Exercise » The entries below are to be duplicated exactly, with nothing left out.

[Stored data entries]
/---

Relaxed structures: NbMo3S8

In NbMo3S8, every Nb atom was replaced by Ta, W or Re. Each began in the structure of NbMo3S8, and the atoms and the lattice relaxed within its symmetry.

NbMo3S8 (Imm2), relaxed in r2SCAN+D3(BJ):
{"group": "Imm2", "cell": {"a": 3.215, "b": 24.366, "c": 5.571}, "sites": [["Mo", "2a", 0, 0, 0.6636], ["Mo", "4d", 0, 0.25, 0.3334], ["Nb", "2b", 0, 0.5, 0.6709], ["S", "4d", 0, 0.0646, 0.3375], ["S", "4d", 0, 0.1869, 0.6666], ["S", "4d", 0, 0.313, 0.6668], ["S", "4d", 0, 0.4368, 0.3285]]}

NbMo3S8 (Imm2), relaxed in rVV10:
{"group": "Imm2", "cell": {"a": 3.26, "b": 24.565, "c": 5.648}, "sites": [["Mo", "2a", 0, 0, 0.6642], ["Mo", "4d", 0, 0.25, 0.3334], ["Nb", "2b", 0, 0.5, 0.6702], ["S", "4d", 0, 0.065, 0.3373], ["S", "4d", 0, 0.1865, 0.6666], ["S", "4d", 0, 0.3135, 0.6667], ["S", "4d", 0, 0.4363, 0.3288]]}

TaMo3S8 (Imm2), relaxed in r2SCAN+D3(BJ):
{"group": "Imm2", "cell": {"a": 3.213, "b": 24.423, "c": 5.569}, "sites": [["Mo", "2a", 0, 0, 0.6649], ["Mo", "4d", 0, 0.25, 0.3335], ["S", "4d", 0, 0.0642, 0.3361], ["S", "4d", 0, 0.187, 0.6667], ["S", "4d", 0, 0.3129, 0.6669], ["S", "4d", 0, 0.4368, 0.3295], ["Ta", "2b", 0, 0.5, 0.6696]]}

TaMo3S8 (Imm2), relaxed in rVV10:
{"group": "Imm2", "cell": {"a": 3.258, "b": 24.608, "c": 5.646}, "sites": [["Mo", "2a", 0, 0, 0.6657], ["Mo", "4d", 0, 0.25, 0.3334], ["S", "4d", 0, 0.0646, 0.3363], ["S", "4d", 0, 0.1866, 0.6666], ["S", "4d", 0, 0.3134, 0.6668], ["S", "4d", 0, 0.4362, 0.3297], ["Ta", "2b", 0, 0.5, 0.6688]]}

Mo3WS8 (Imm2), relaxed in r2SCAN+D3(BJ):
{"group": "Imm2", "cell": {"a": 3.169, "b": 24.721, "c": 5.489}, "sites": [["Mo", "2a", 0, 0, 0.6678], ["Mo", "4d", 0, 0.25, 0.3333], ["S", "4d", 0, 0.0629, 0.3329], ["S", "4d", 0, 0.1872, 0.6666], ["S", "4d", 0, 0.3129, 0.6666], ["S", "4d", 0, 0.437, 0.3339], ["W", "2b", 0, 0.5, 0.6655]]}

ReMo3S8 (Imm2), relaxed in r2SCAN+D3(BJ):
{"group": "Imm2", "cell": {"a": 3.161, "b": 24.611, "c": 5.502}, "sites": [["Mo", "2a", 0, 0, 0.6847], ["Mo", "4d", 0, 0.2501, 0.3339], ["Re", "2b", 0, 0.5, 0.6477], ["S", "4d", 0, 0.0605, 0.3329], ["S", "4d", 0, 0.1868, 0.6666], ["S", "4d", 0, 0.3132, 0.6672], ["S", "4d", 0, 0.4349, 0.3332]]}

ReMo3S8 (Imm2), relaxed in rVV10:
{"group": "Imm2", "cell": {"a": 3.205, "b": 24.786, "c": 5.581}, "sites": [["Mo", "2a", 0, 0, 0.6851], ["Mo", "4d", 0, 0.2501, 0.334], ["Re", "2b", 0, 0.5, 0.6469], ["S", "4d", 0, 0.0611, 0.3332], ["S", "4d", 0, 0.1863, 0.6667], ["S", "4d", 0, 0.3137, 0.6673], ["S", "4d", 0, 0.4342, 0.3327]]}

\---

Output for this exercise »
Relaxed structures: NbMo3S8

In NbMo3S8, every Nb atom was replaced by Ta, W or Re. Each began in the structure of NbMo3S8, and the atoms and the lattice relaxed within its symmetry.

NbMo3S8 (Imm2), relaxed in r2SCAN+D3(BJ):
{"group": "Imm2", "cell": {"a": 3.215, "b": 24.366, "c": 5.571}, "sites": [["Mo", "2a", 0, 0, 0.6636], ["Mo", "4d", 0, 0.25, 0.3334], ["Nb", "2b", 0, 0.5, 0.6709], ["S", "4d", 0, 0.0646, 0.3375], ["S", "4d", 0, 0.1869, 0.6666], ["S", "4d", 0, 0.313, 0.6668], ["S", "4d", 0, 0.4368, 0.3285]]}

NbMo3S8 (Imm2), relaxed in rVV10:
{"group": "Imm2", "cell": {"a": 3.26, "b": 24.565, "c": 5.648}, "sites": [["Mo", "2a", 0, 0, 0.6642], ["Mo", "4d", 0, 0.25, 0.3334], ["Nb", "2b", 0, 0.5, 0.6702], ["S", "4d", 0, 0.065, 0.3373], ["S", "4d", 0, 0.1865, 0.6666], ["S", "4d", 0, 0.3135, 0.6667], ["S", "4d", 0, 0.4363, 0.3288]]}

TaMo3S8 (Imm2), relaxed in r2SCAN+D3(BJ):
{"group": "Imm2", "cell": {"a": 3.213, "b": 24.423, "c": 5.569}, "sites": [["Mo", "2a", 0, 0, 0.6649], ["Mo", "4d", 0, 0.25, 0.3335], ["S", "4d", 0, 0.0642, 0.3361], ["S", "4d", 0, 0.187, 0.6667], ["S", "4d", 0, 0.3129, 0.6669], ["S", "4d", 0, 0.4368, 0.3295], ["Ta", "2b", 0, 0.5, 0.6696]]}

TaMo3S8 (Imm2), relaxed in rVV10:
{"group": "Imm2", "cell": {"a": 3.258, "b": 24.608, "c": 5.646}, "sites": [["Mo", "2a", 0, 0, 0.6657], ["Mo", "4d", 0, 0.25, 0.3334], ["S", "4d", 0, 0.0646, 0.3363], ["S", "4d", 0, 0.1866, 0.6666], ["S", "4d", 0, 0.3134, 0.6668], ["S", "4d", 0, 0.4362, 0.3297], ["Ta", "2b", 0, 0.5, 0.6688]]}

Mo3WS8 (Imm2), relaxed in r2SCAN+D3(BJ):
{"group": "Imm2", "cell": {"a": 3.169, "b": 24.721, "c": 5.489}, "sites": [["Mo", "2a", 0, 0, 0.6678], ["Mo", "4d", 0, 0.25, 0.3333], ["S", "4d", 0, 0.0629, 0.3329], ["S", "4d", 0, 0.1872, 0.6666], ["S", "4d", 0, 0.3129, 0.6666], ["S", "4d", 0, 0.437, 0.3339], ["W", "2b", 0, 0.5, 0.6655]]}

ReMo3S8 (Imm2), relaxed in r2SCAN+D3(BJ):
{"group": "Imm2", "cell": {"a": 3.161, "b": 24.611, "c": 5.502}, "sites": [["Mo", "2a", 0, 0, 0.6847], ["Mo", "4d", 0, 0.2501, 0.3339], ["Re", "2b", 0, 0.5, 0.6477], ["S", "4d", 0, 0.0605, 0.3329], ["S", "4d", 0, 0.1868, 0.6666], ["S", "4d", 0, 0.3132, 0.6672], ["S", "4d", 0, 0.4349, 0.3332]]}

ReMo3S8 (Imm2), relaxed in rVV10:
{"group": "Imm2", "cell": {"a": 3.205, "b": 24.786, "c": 5.581}, "sites": [["Mo", "2a", 0, 0, 0.6851], ["Mo", "4d", 0, 0.2501, 0.334], ["Re", "2b", 0, 0.5, 0.6469], ["S", "4d", 0, 0.0611, 0.3332], ["S", "4d", 0, 0.1863, 0.6667], ["S", "4d", 0, 0.3137, 0.6673], ["S", "4d", 0, 0.4342, 0.3327]]}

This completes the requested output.